“But why did those slaves let their masters bring them into this state? Why didn’t they fight as our forefathers did when they threw off the yoke of England’s laws?” inquires a bright-eyed lad who has just risen from the reading of a history of our Revolution.
The slaves were not reduced to their present servile condition in large bodies. When our ancestors settled this country they felt the need of more laborers than they could hire. Then wicked men sailed from England and other parts of Europe to the coast of Africa. Sending their boats ashore filled with armed men, they fell upon the villages of the poor Africans, set fire to their huts, and, while they were filled with fright, seized, handcuffed, and dragged them to their boats, and then carried them aboard ship.
This piracy was repeated until the ship was crowded with negro men, women, and children. The poor things were packed like spoons below the deck. Then the ship set sail for the coast of America. I cannot tell you how horribly the poor negroes suffered. Bad air, poor food, close confinement, and cruel treatment killed them off by scores. When they died their bodies were pitched into the sea, without pity or remorse.
After a wearisome voyage the survivors, on being carried into some port, were sold to the highest bidder. No regard was paid to their relationship. One man bought a husband, another a wife. The child was taken to one place, the mother to another. Thus they were scattered abroad over the colonies. Fresh loads arrived continually, and thus their numbers increased. Others were born on the soil, until now, after the lapse of some two centuries, there are nearly four millions of negro slaves in the country, besides large numbers of colored people who in various ways have been made free.
You can now see how easy it was for the masters to make the wicked laws by which the slaves are now held in bondage. They began when the slaves were few in number, when they spoke a foreign language, and when they were too few and feeble to offer any resistance to their oppressors, as their masters did to old England when she tried to oppress them.

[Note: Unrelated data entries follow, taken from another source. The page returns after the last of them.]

| formula | system | theory | remark | result |
|---|---|---|---|---|
| amorphous TiO2 film surface with an areal OH density of 4.1/nm² | reaction C5H7O2* + H* → Hacac at a full inhibitor layer of acetylacetone (enol) (bound by Hacac + OH* → C5H7O2* + H2O; 2.0 per nm²), cell footprint 1.46 nm² | transition-state theory on r2SCAN+rVV10 | this method missed its lab check on layers' densities and losses; a higher saddle may lie on the way; one patch of a glass that a learned potential made; the loss may only thin the layer | log10 of the net rate per site in s⁻¹ at 150 °C, ignoring competing reactions -2.7; log10 of the net rate per site in s⁻¹ at 250 °C, ignoring competing reactions 1.3; log10 of the net rate per site in s⁻¹ at 350 °C, ignoring competing reactions 4.1; log10 of the net rate per site in s⁻¹ at 450 °C, ignoring competing reactions 6.0 |
| clean (110) surface of tungsten | reaction Ru(tmm)(CO)3 → Ru(tmm)(CO)2* + CO* (Ru(tmm)(CO)3 = tricarbonyl(trimethylenemethane)ruthenium) at a full inhibitor layer of butanethiol (bound by BuSH → C4H9* + S* + ½ H2; 2.7 per nm²), A = 1.48 nm², P = 10 Pa | transition-state theory on rev-vdW-DF2//r2SCAN+rVV10 | not checked against measurements; the inhibitors move aside, over an unknown barrier; the product can fall back, so it assumes a further step that takes 1 s; with estimated vibrations | log10 of the net rate per site in s⁻¹ at 150 °C, ignoring competing reactions -5.7; log10 of the net rate per site in s⁻¹ at 250 °C, ignoring competing reactions -7.8; log10 of the net rate per site in s⁻¹ at 350 °C, ignoring competing reactions -9.2 |
| amorphous HfO2 with 6.7 OH per nm² | reaction O-H* + HfCp2Cl2 → O-Hf(C5H5)2Cl* + HCl (HfCp2Cl2 = dichlorobis(cyclopentadienyl)hafnium) at a full inhibitor layer of bis(dimethylamino)dimethylsilane (bound by SiMe2(NMe2)2 + H* → SiC4H12N* + C2H7N; 1.7 per nm²), 1.19 nm² cell, gas at 10 Pa | transition-state theory on ωB97M-V//r2SCAN+rVV10 | not checked against measurements; from a constrained structure, not a true saddle; one patch of a glass that a learned potential made; with estimated vibrations | log10 of the net rate per site in s⁻¹ at 150 °C, ignoring competing reactions -8.0; log10 of the net rate per site in s⁻¹ at 250 °C, ignoring competing reactions -6.3; log10 of the net rate per site in s⁻¹ at 350 °C, ignoring competing reactions -5.2 |
| clean (0001) surface of ruthenium | reaction triazole → C2H3N3* (with its ring open; triazole = 1,2,4-triazole), A = 1.01 nm², P = 10 Pa | transition-state theory on rev-vdW-DF2//r2SCAN+rVV10 | this method missed its lab check on sticking probabilities; with estimated vibrations | log10 of the net rate per site in s⁻¹ at 150 °C, ignoring competing reactions 4.5; log10 of the net rate per site in s⁻¹ at 250 °C, ignoring competing reactions 4.4; log10 of the net rate per site in s⁻¹ at 350 °C, ignoring competing reactions 4.4; log10 of the net rate per site in s⁻¹ at 450 °C, ignoring competing reactions 4.4 |
| amorphous Al2O3 with 7.2 OH per nm² | reaction MoCl5 → MoCl4* + Cl* at a full inhibitor layer of hexanethiol (bound by HexSH + OH* → C6H13S* + H2O; 4.5 per nm²), less one molecule per cell,, 1.11 nm² cell, gas at 10 Pa | transition-state theory on r2SCAN+rVV10 | not checked against measurements; in the adsorbed product the ligand only bridges to the surface; one patch of a glass that a learned potential made; the product can fall back, so it assumes a further step that takes 1 s; the slab has a lower form; the top may be a constrained point on the way into the layer; with estimated vibrations | log10 of the net rate per site in s⁻¹ at 250 °C, ignoring competing reactions -12.0; log10 of the net rate per site in s⁻¹ at 400 °C, ignoring competing reactions -12.4; log10 of the net rate per site in s⁻¹ at 550 °C, ignoring competing reactions -12.7 |
| hydroxylated m-ZrO2(-111) slab carrying 4.5 bridging OH per nm² | reaction [C4H9S]* + MoCl5 → Cl* + [C4H9S]MoCl4 at a full inhibitor layer of butanethiol (bound by BuSH + OH* → C4H9S* + H2O; 3.0 per nm²), less one molecule per cell,, A = 1.33 nm², P = 10 Pa | transition-state theory on rev-vdW-DF2//r2SCAN+rVV10 | not checked against measurements; in the adsorbed product the ligand only bridges to the surface; no saddle was found; the products lie above the transition state; with estimated vibrations | log10 of the net rate per site in s⁻¹ at 250 °C, ignoring competing reactions 3.9; log10 of the net rate per site in s⁻¹ at 400 °C, ignoring competing reactions 4.1; log10 of the net rate per site in s⁻¹ at 550 °C, ignoring competing reactions 4.0 |
| clean (111) surface of copper | reaction Zr(NMe2)4 → C8H23N4Zr* + H* (by C-H scission; Zr(NMe2)4 = tetrakis(dimethylamido)zirconium) at a full inhibitor layer of acetic acid (bound by AcOH → C2H3O2* + ½ H2; 6.7 per nm²), A = 1.48 nm², P = 10 Pa | transition-state theory on optB88-vdW//r2SCAN+rVV10 | not checked against measurements; an unconfirmed saddle; assumes that the H is carried off; the inhibitors move aside, over an unknown barrier; with estimated vibrations | log10 of the net rate per site in s⁻¹ at 150 °C, ignoring competing reactions -9.1; log10 of the net rate per site in s⁻¹ at 250 °C, ignoring competing reactions -8.2; log10 of the net rate per site in s⁻¹ at 350 °C, ignoring competing reactions -7.6 |
| a-Si3N4 slab terminated by NH2 (4.3 nm⁻²) and NH (4.3 nm⁻²) | reaction N-H* + HfCp(NMe2)3 → N-Hf(C5H5)(NMe2)2* + HNMe2 (HfCp(NMe2)3 = (cyclopentadienyl)tris(dimethylamido)hafnium) at a full inhibitor layer of 2,2,6,6-tetramethyl-3,5-heptanedione (enol) (bound by Hthd + NH2* → C11H19O2* + NH3; 1.7 per nm²), A = 1.16 nm², P = 10 Pa | transition-state theory on HSE06-D3(BJ)//r2SCAN+rVV10 | not checked against measurements; from a constrained structure, not a true saddle; its edge-sharing tetrahedra may be unusually reactive; one patch of a glass that a learned potential made; the final products' energy is unknown; the slab has a lower form; with estimated vibrations | log10 of the net rate per site in s⁻¹ at 150 °C, ignoring competing reactions -82.9; log10 of the net rate per site in s⁻¹ at 250 °C, ignoring competing reactions -67.9; log10 of the net rate per site in s⁻¹ at 350 °C, ignoring competing reactions -57.7 |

I want you to remember one great truth regarding slavery, namely, that a slave is a human being, held and used as property by another human being, and that it is always A sin against god to thus hold and me a human being as property!
You know it is not a sin to use an ox, a horse, a dog, a squirrel, a house, or an acre of land as property, if it be honestly obtained, because God made these and similar objects to be possessed as property by men. But God did not make man to be the property of man. He never gave any man the right to own his neighbor or his neighbor’s child.